When it comes to workouts, though, the actor is hardly a slouch. “I like to circuit train,” he says. “If you do one exercise after another without breaking, you bump your metabolic rate up to such a place that you create what’s called a ‘furnace effect’—your metabolism is firing at such a high rate that you can go to sleep and you’ll burn calories through the night. That’s my ideal place to be.”
For The Back-Up Plan, O’Loughlin worked out two hours a day, six days a week and was able to get his body fat to under 7%. Now he is slightly bulkier as befits a Navy SEAL. “Alex probably trains harder than anyone I have ever worked with,” says Blair. “He [seems to have] an ‘extra gear’ in training intensity, mental focus, and his commitment to nutrition.”
This is particularly impressive for a guy plagued by attention deficit disorder growing up in Australia. “It went undiagnosed and I managed to keep it hidden, but it caused a lot of frustration,” he says. Yet, whenever he did martial arts or any form of exercise, the problem seem to disappear. “When I stopped being cerebral and became physical, my mind cleared. That’s probably why I like to be so active [today]. It’s a huge part of the balance of who I am.”
If he had his way, though, O’Loughlin would avoid indoor workouts altogether. “I much prefer being in the canyons or the hills or the ocean – being outside and using the resistance of the earth and gravity and my own body weight,” he says. “I’d rather hang from trees and do pull-ups than to be in a gym surrounded by people in spandex.”
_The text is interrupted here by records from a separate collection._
Relaxed point defects in Sb2SeS2 (Pnma)

Each is one defect in a periodic cell, named by the atoms that it adds and removes. Nearby atoms may have rearranged, and its site needn't be the most stable one. Unless it was free, the lattice is the bulk crystal's, which may come from another functional.

One S vacancy (S23Sb24Se12, charge +2), relaxed in r2SCAN+rVV10:
59
Lattice="-8.6613 5.4895 0 0 0 11.8199 8.6613 10.9789 0" pbc="T T T"
S -0.748 1.389 0.918
Se 2.917 6.837 0.904
Se -5.677 6.856 0.866
Se 2.954 12.334 0.885
Sb 7.359 9.555 1.045
Sb -1.315 4.205 1.065
Sb -1.326 9.619 1.104
S -0.855 12.355 1.146
S -0.881 6.878 1.189
S -3.135 4.124 2.797
Sb -7.403 6.869 2.832
Sb 1.152 6.876 2.813
S -3.161 9.605 2.787
S 5.524 9.601 2.759
Sb 1.167 12.353 2.776
S 1.162 4.101 3.145
Sb -3.189 6.864 3.145
S 1.151 9.588 3.128
Sb 5.561 12.341 3.145
Sb -3.141 12.357 3.128
S 1.185 15.091 3.107
S 3.512 12.364 4.625
Sb -5.604 4.075 4.744
S -5.291 6.885 4.663
S 3.451 6.89 4.693
Sb 3.057 9.57 4.732
Sb 3.018 4.138 4.795
Se -1.316 1.325 5.023
Se -1.361 12.362 5.018
Se -1.515 6.906 5.141
Se 1.393 9.613 6.747
Se 1.391 14.948 6.749
Se 1.367 4.059 6.811
Sb -3.012 12.345 7.008
Sb 5.681 12.326 7.019
S -3.465 3.991 7.081
Sb -3.129 6.88 7.133
S 5.196 9.574 7.072
S -3.49 9.653 7.126
Sb -5.492 3.962 8.615
Sb 3.155 9.596 8.594
S -1.158 1.356 8.708
Sb 3.128 4.206 8.685
S -1.191 6.856 8.667
S -1.155 12.33 8.672
Sb -1.196 4.162 9.036
Sb 7.491 9.612 9.03
Sb -1.163 9.656 9.027
S 3.228 6.722 9.152
S 3.311 12.449 9.158
S 0.814 4.219 10.646
S 0.911 9.694 10.571
S 0.846 15.151 10.629
Sb 1.246 6.852 10.783
Sb 1.285 12.353 10.766
Se -2.995 4.233 10.935
Se -2.948 9.601 10.931
Se 5.684 9.564 10.915
Sb 1.069 1.357 10.979

One S vacancy (S23Sb24Se12, charge -2), relaxed in r2SCAN+rVV10:
59
Lattice="-8.6613 5.4895 0 0 0 11.8199 8.6613 10.9789 0" pbc="T T T"
Se -5.305 6.936 0.102
Se 2.845 6.789 0.923
Se 2.9 12.321 0.917
S -0.761 1.547 1.002
Sb -1.269 4.093 1.06
Sb 7.348 9.608 1.139
S -0.933 7.013 1.213
Sb -1.362 9.599 1.151
S -0.889 12.528 1.286
Sb -7.141 6.939 2.013
S -3.158 4.016 2.786
S -3.201 9.507 2.848
S 5.471 9.516 2.838
S 1.299 3.819 2.908
Sb 1.06 6.898 2.875
Sb 1.169 12.467 2.868
S 1.223 14.966 3.14
Sb 5.457 6.952 3.164
S 1.125 9.401 3.192
Sb 5.554 12.467 3.18
Sb -3.109 6.914 3.251
S 3.513 12.517 4.707
Sb 2.977 3.951 4.796
S -5.227 6.971 4.816
S 3.411 6.994 4.77
Sb -5.598 4.085 4.869
Sb 2.987 9.509 4.877
Se -1.339 1.464 5.088
Se -1.416 6.831 5.129
Se -1.441 12.39 5.074
Se 1.278 4.034 6.791
Se 1.287 9.582 6.84
Se 1.367 15.066 6.844
S -3.572 9.469 7.135
Sb -3.086 12.438 7.094
Sb 5.69 12.384 7.101
S -3.545 3.993 7.179
S 5.133 9.483 7.158
Sb -3.294 6.89 7.287
S -1.121 1.461 8.724
Sb 3.066 4.169 8.724
S -1.174 12.474 8.717
Sb -5.555 3.981 8.812
Sb 3.018 9.568 8.8
S -1.332 6.962 8.878
S 3.046 6.928 9.032
Sb -1.151 4.089 9.086
Sb -1.218 9.586 9.081
Sb 7.515 9.584 9.121
S 3.051 12.291 9.079
Sb -5.95 6.862 9.39
S 0.768 9.588 10.634
S 0.774 4.168 10.689
S 0.792 15.019 10.709
Sb 1.188 6.799 10.752
Sb 1.192 12.406 10.776
Se -2.981 3.996 10.96
Se 5.682 9.579 11
Se -3.001 9.775 10.986

One S vacancy (S23Sb24Se12, charge +1, atomic moments summing to 0.6 μB), loosely relaxed in r2SCAN+rVV10:
59
Lattice="-8.6613 5.4895 0 0 0 11.8199 8.6613 10.9789 0" pbc="T T T"
Se -5.667 7.007 0.754
Se 2.905 6.845 0.924
Se 2.952 12.342 0.88
S -0.845 1.509 1.077
Sb -1.318 4.172 1.1
Sb -1.325 9.651 1.116
Sb 7.37 9.652 1.069
S -0.88 6.987 1.214
S -0.863 12.473 1.168
Sb -7.501 6.941 2.665
S -3.134 4.116 2.81
Sb 1.131 6.927 2.834
S -3.185 9.605 2.792
S 5.531 9.607 2.769
Sb 1.157 12.416 2.772
Sb -3.129 12.417 3.112
Sb 5.561 12.417 3.117
S 1.194 14.963 3.066
S 1.149 3.967 3.158
Sb -3.171 6.937 3.157
S 1.141 9.466 3.17
S -5.232 7.005 4.698
S 3.469 6.994 4.681
S 3.484 12.49 4.659
Sb -5.627 4.039 4.751
Sb 2.999 4.015 4.839
Sb 3.056 9.518 4.771
Se -1.339 1.312 5.024
Se -1.358 12.304 5.008
Se -1.474 6.889 5.136
Se 1.35 15.016 6.73
Se 1.406 9.452 6.791
Se 1.316 3.798 6.876
Sb -3.015 12.221 6.995
Sb 5.631 12.264 6.998
S -3.434 3.806 7.072
Sb -3.138 6.802 7.095
S 5.213 9.243 7.083
S -3.56 9.328 7.222
Sb -5.511 4.099 8.603
Sb 3.199 9.362 8.638
S -1.142 12.206 8.646
S -1.182 1.249 8.693
S -1.207 6.723 8.661
Sb 3.011 3.994 8.789
Sb -1.261 4.193 9.042
Sb -1.129 9.689 9.043
Sb 7.528 9.693 9.018
S 3.232 6.847 9.193
S 3.267 12.67 9.174
S 0.929 15.325 10.549
S 0.814 4.332 10.622
Sb -7.223 7.1 10.58
S 0.913 9.795 10.585
Sb 1.316 12.523 10.739
Sb 1.249 6.978 10.798
Se -2.939 9.612 10.938
Se 5.726 9.609 10.916
Se -3.013 4.206 10.983

One S vacancy (S23Sb24Se12, charge -1, atomic moments summing to 0.5 μB), relaxed in r2SCAN+rVV10:
59
Lattice="-8.6613 5.4895 0 0 0 11.8199 8.6613 10.9789 0" pbc="T T T"
Se -5.454 6.976 0.408
Se 2.929 6.859 0.876
Se 2.921 12.394 0.897
S -0.824 1.56 1.049
Sb -1.281 4.093 1.045
Sb -1.327 9.58 1.14
Sb 7.328 9.598 1.131
S -0.881 7.031 1.219
S -0.892 12.543 1.244
Sb -7.323 6.961 2.298
S -3.164 4.013 2.76
Sb 1.177 6.931 2.808
S 5.478 9.498 2.837
Sb 1.167 12.469 2.826
S -3.158 9.477 2.858
S 1.24 3.899 3.042
S 1.199 14.979 3.118
Sb -3.143 6.918 3.171
S 1.163 9.44 3.168
Sb -3.169 12.44 3.181
Sb 5.543 12.469 3.164
S -5.189 6.978 4.737
S 3.477 12.517 4.687
Sb -5.618 4.087 4.837
S 3.425 7.009 4.756
Sb 3.002 3.979 4.85
Sb 3.015 9.545 4.858
Se -1.356 1.444 5.075
Se -1.42 6.777 5.129
Se -1.405 12.376 5.089
Se 1.313 9.671 6.811
Se 1.335 15.179 6.804
Se 1.344 3.83 6.867
S -3.558 3.903 7.124
Sb -3.113 6.861 7.106
S 5.13 9.39 7.147
Sb -3.08 12.369 7.085
Sb 5.645 12.365 7.074
S -3.533 9.364 7.167
S -1.18 1.453 8.736
Sb -5.575 4.051 8.745
S -1.206 6.948 8.745
Sb 3.068 9.569 8.749
S -1.191 12.452 8.729
Sb 3.102 4.055 8.817
S 3.057 7.04 9.018
Sb -1.145 4.054 9.052
Sb -1.193 9.538 9.062
Sb 7.466 9.544 9.076
S 3.078 12.502 9.075
Sb -6.345 6.929 9.805
S 0.775 4.073 10.632
S 0.787 9.502 10.649
S 0.812 14.991 10.644
Sb 1.215 6.882 10.731
Sb 1.219 12.46 10.763
Se -2.979 4.113 10.932
Se -2.984 9.622 10.976
Se 5.67 9.572 10.981

One Se vacancy (S24Sb24Se11, charge +2), relaxed in r2SCAN+rVV10:
59
Lattice="-8.6613 5.4895 0 0 0 11.8199 8.6613 10.9789 0" pbc="T T T"
Se 3.057 12.206 0.783
Se 2.955 6.774 0.876
Sb -1.369 4.111 1.073
Sb -1.29 9.501 1.079
Sb 7.384 9.513 1.12
S -0.898 6.716 1.189
S -0.735 12.171 1.192
S -0.963 1.216 1.298
S -3.198 9.492 2.708
Sb 1.273 12.194 2.698
S -3.204 3.992 2.771
Sb 1.146 6.78 2.753
S 5.534 9.491 2.806
S 1.155 4.218 3.106
Sb -3.224 6.95 3.122
S 1.217 9.703 3.146
Sb -3.115 12.416 3.123
Sb 5.549 12.415 3.134
S 1.236 15.334 3.085
Sb 0.672 1.306 3.197
S 3.5 6.977 4.687
Sb 2.987 4.178 4.775
Sb -5.62 4.337 4.836
S -5.233 7.014 4.78
Sb 3.091 9.58 4.829
Se -1.319 1.437 5.045
Se -1.42 6.934 4.98
Se -1.305 12.386 4.992
S 3.592 12.477 4.988
Se 1.314 15.132 6.743
Se 1.342 4.153 6.76
Se 1.411 9.438 6.781
Sb -3.015 6.94 7.015
Sb -2.942 12.376 6.984
Sb 5.194 12.421 6.96
S -3.502 4.08 7.135
S -3.436 9.58 7.12
S 5.244 9.579 7.101
S -1.123 6.921 8.634
S -1.087 12.375 8.645
Sb 3.129 4.116 8.652
Sb -5.587 4.15 8.667
Sb 3.198 9.518 8.661
S 3.221 12.24 8.872
S -0.858 1.403 8.95
Sb -1.161 4.221 9.037
S -5.589 6.779 9.001
Sb -1.141 9.683 8.989
S 3.236 6.739 9.056
Sb 7.524 9.658 9.08
Sb -7.571 6.808 10.501
S 0.851 4.256 10.632
S 0.91 9.732 10.592
Sb 1.345 6.809 10.695
Sb 1.357 12.248 10.676
S 0.883 15.206 10.691
Se -2.987 4.19 10.903
Se -2.903 9.673 10.917
Se 5.737 9.55 10.968

One Se vacancy (S24Sb24Se11, charge -2), relaxed in r2SCAN+rVV10:
59
Lattice="-8.6613 5.4895 0 0 0 11.8199 8.6613 10.9789 0" pbc="T T T"
Se 2.938 6.819 0.817
Se 2.944 12.221 0.856
Sb -1.324 4.122 1.073
S -0.838 6.794 1.131
Sb 7.3 9.648 1.147
Sb -1.29 9.653 1.057
S -0.901 12.311 1.183
S -1.094 1.303 1.254
Sb -7.523 6.777 2.548
S -3.207 4.044 2.747
S -3.167 9.555 2.73
Sb 1.151 6.822 2.773
S 5.424 9.533 2.816
Sb 1.165 12.325 2.781
S 1.23 3.885 2.948
Sb -3.115 6.978 3.077
Sb 5.482 6.971 3.134
S 1.14 9.411 3.137
Sb 5.522 12.466 3.115
S 1.084 14.876 3.104
S -5.187 7.025 4.649
Sb 2.974 4.014 4.74
S 3.449 7.043 4.727
Sb -5.736 4.046 4.821
Sb 2.976 9.563 4.837
S 3.366 12.523 4.765
Se -1.324 6.874 4.887
Se -1.357 1.407 5.017
Se -1.417 12.404 5.052
Se 1.293 3.902 6.729
Se 1.284 15.033 6.833
Se 1.335 9.429 6.854
S -3.471 4.065 6.984
Sb -3.161 6.812 6.985
Sb 5.655 12.341 7.022
Sb -3.111 12.369 7.038
S -3.511 9.576 7.055
S 5.199 9.587 7.165
Sb 3.08 4.019 8.639
Sb -5.483 4.255 8.649
S -1.235 6.782 8.626
S -1.101 1.361 8.661
Sb 3.131 9.608 8.741
S -1.268 12.292 8.703
S -5.229 6.706 8.792
S 3.139 6.596 8.948
Sb -1.185 4.291 9.021
Sb -1.218 9.779 8.992
S 3.182 12.166 9.006
Sb 7.691 9.932 9.245
S 0.821 4.297 10.622
Sb 1.292 6.789 10.642
S 0.78 9.979 10.596
Sb 1.326 12.459 10.663
Se -2.988 4.229 10.936
Se -2.982 9.637 10.945
Se 5.72 9.767 10.947
S 1.109 15.659 10.897
Sb -6.314 6.663 11.726

One Se vacancy (S24Sb24Se11, charge +1, atomic moments summing to 0.5 μB), loosely relaxed in r2SCAN+rVV10:
59
Lattice="-8.6613 5.4895 0 0 0 11.8199 8.6613 10.9789 0" pbc="T T T"
Se 2.985 12.258 0.842
Se 2.924 6.841 0.881
Sb -1.327 4.089 1.086
Sb -1.294 9.51 1.105
Sb 7.402 9.525 1.149
S -0.889 6.71 1.221
S -0.92 1.216 1.289
S -0.794 12.172 1.282
Sb -7.363 6.784 2.549
S -3.193 3.986 2.746
S -3.224 9.478 2.721
Sb 1.152 6.777 2.792
S 5.54 9.488 2.826
Sb 1.231 12.231 2.767
S 1.17 4.201 3.104
Sb -3.228 6.935 3.112
Sb 5.625 12.406 3.107
S 1.298 15.297 3.065
S 1.193 9.716 3.191
Sb -3.149 12.411 3.15
S -5.26 7.009 4.729
S 3.465 6.982 4.722
Sb 2.984 4.177 4.795
Sb -5.594 4.283 4.837
Sb 3.074 9.623 4.853
S 3.582 12.478 4.925
Se -1.297 1.487 5.036
Se -1.441 6.907 4.991
Se -1.358 12.368 5.033
Se 1.33 4.137 6.782
Se 1.41 9.521 6.821
Sb 5.432 12.421 6.764
Se 1.335 15.145 6.757
Sb -3.054 6.916 7.021
Sb -3.005 12.388 7.015
S -3.473 4.088 7.126
S -3.48 9.572 7.123
S 5.22 9.568 7.113
Sb -5.557 4.1 8.673
Sb 3.109 4.123 8.676
S -1.176 6.919 8.654
Sb 3.195 9.577 8.705
S -1.143 12.383 8.675
S -0.929 1.4 8.897
Sb -1.173 4.156 9.049
S -5.627 6.832 9
Sb -1.191 9.637 9.011
S 3.167 12.304 8.999
S 3.183 6.817 9.06
Sb 7.491 9.614 9.085
Sb 1.051 1.355 10.473
S 0.855 4.186 10.644
S 0.858 9.649 10.612
Sb 1.307 6.843 10.703
Sb 1.329 12.278 10.683
S 0.867 15.163 10.665
Se -2.977 4.165 10.929
Se 5.73 9.536 11.007
Se -2.933 9.656 10.951

One Sb vacancy (S24Sb23Se12, charge -3), loosely relaxed in r2SCAN+rVV10:
59
Lattice="-8.6613 5.4895 0 0 0 11.8199 8.6613 10.9789 0" pbc="T T T"
Se 2.911 12.427 0.845
Se -5.603 6.841 0.934
Se 2.915 6.795 0.872
Sb -1.256 4.076 1.087
Sb -1.271 9.614 1.115
Sb 7.374 9.674 1.087
S -0.888 1.352 1.216
S -0.859 6.813 1.167
S -0.897 12.339 1.218
Sb -7.291 6.855 2.693
S -3.143 4.094 2.763
Sb 1.126 6.824 2.812
S -3.15 9.625 2.788
S 5.502 9.62 2.775
Sb 1.179 12.378 2.798
Sb -3.263 6.863 3.009
S 1.198 9.593 3.114
Sb -3.147 12.366 3.113
Sb 5.583 12.369 3.085
S 1.176 4.109 3.177
S 1.162 15.056 3.171
S 3.449 6.889 4.736
S 3.433 12.387 4.709
Sb -5.605 4.081 4.827
Sb 3.062 4.109 4.831
S -5.152 6.892 4.763
Sb 3.018 9.603 4.825
Se -1.376 6.86 4.925
Se -1.404 1.38 5.07
Se -1.417 12.401 5.053
Se 1.394 3.966 6.803
Se 1.321 9.582 6.789
Se 1.368 15.252 6.787
Sb -3.05 6.859 6.978
S -3.462 9.542 7.045
S -3.493 4.086 7.066
S 5.123 9.542 7.115
Sb -3.105 12.363 7.058
Sb 5.601 12.374 7.083
S -1.174 1.401 8.698
Sb -5.534 4.323 8.717
S -1.142 6.881 8.702
Sb -5.489 9.363 8.715
S -1.21 12.385 8.706
Sb 3.049 9.575 8.759
S -5.217 6.884 9.048
S 3.109 6.882 9.007
Sb 7.512 9.615 9.012
S 3.047 12.453 8.995
Sb -1.104 4.131 9.051
Sb -1.153 9.562 9.053
S 0.859 4.082 10.601
S 0.823 9.603 10.607
S 0.829 15.149 10.574
Sb 1.251 6.722 10.689
Sb 1.225 12.517 10.674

Maximizing every opportunity, he combines indoor circuit training with hill running, improving some resistance exercises along the way as a bonus. “During the run I’ll stop and drop straight into lunges,” he says. “Running is my cardio preference. My sister Jackie has this theory that through the course of evolution we’ve devolved. We used to get up, kiss the kids, walk outside the cave, scratch our bum, and then you’d run – to catch the meal for the family or to get away from whatever was trying to catch you. We were constantly using these bodies God gave us, and that’s why for the most part we were fit and strong and we were warriors. When I’m running and my breath’s right and I get in the zone – there’s something very powerful and primal about it”
O’Loughlin says it feels “fantastic” to be turning 35 this month. The light dusting of gray in his close-cropped brown hair doesn’t faze him a bit. “I’m on the Clooney train to freedom,” he cracks. “I love it.” He also loves being able to share this time with his 13-year old son, Saxon, who lives Down Under with his mother. In fact, one advantage of working in Hawaii is that it’s so much closer to Australia, and his son has been able to visit more often. “These are the most amazing years of my life. My son is not only the greatest thing that ever happened to me, but he is also my greatest success, my greatest inspiration. I’m getting to pass on all the good things I’ve learned in my life to another human soul.”
Which includes his fitness philosophies. “The other day, [Saxon] and his buddy were at my house and they were buggering around, and I thought, “What am I doing with these kids?” So I put them through their first calisthenics workout — sit-ups, push-ups, and planks. At the end, they were dripping with sweat and saying, “This is the stupidest thing ever.” I threw them it the pool and made them little smoothies. And I talked to them about the feeling they were experiencing, and about nutrition, and about the way their muscles were now open and building.”
Whether or not a father knows best, O’Loughlin remembers what being a 10-year-old brown belt meant to him and has high hopes for his son. And for himself – since he’s determined to stay healthy and live long. “I don’t know what pushes me out of bed some days,” he says. “I’m running up that hill cursing the mountain, or at myself. But I also find it exhilarating. There’s something really validating about reaching the top of a mountain and looking back.” And after that? “You enjoy the view,” he says. “And then you walk down.”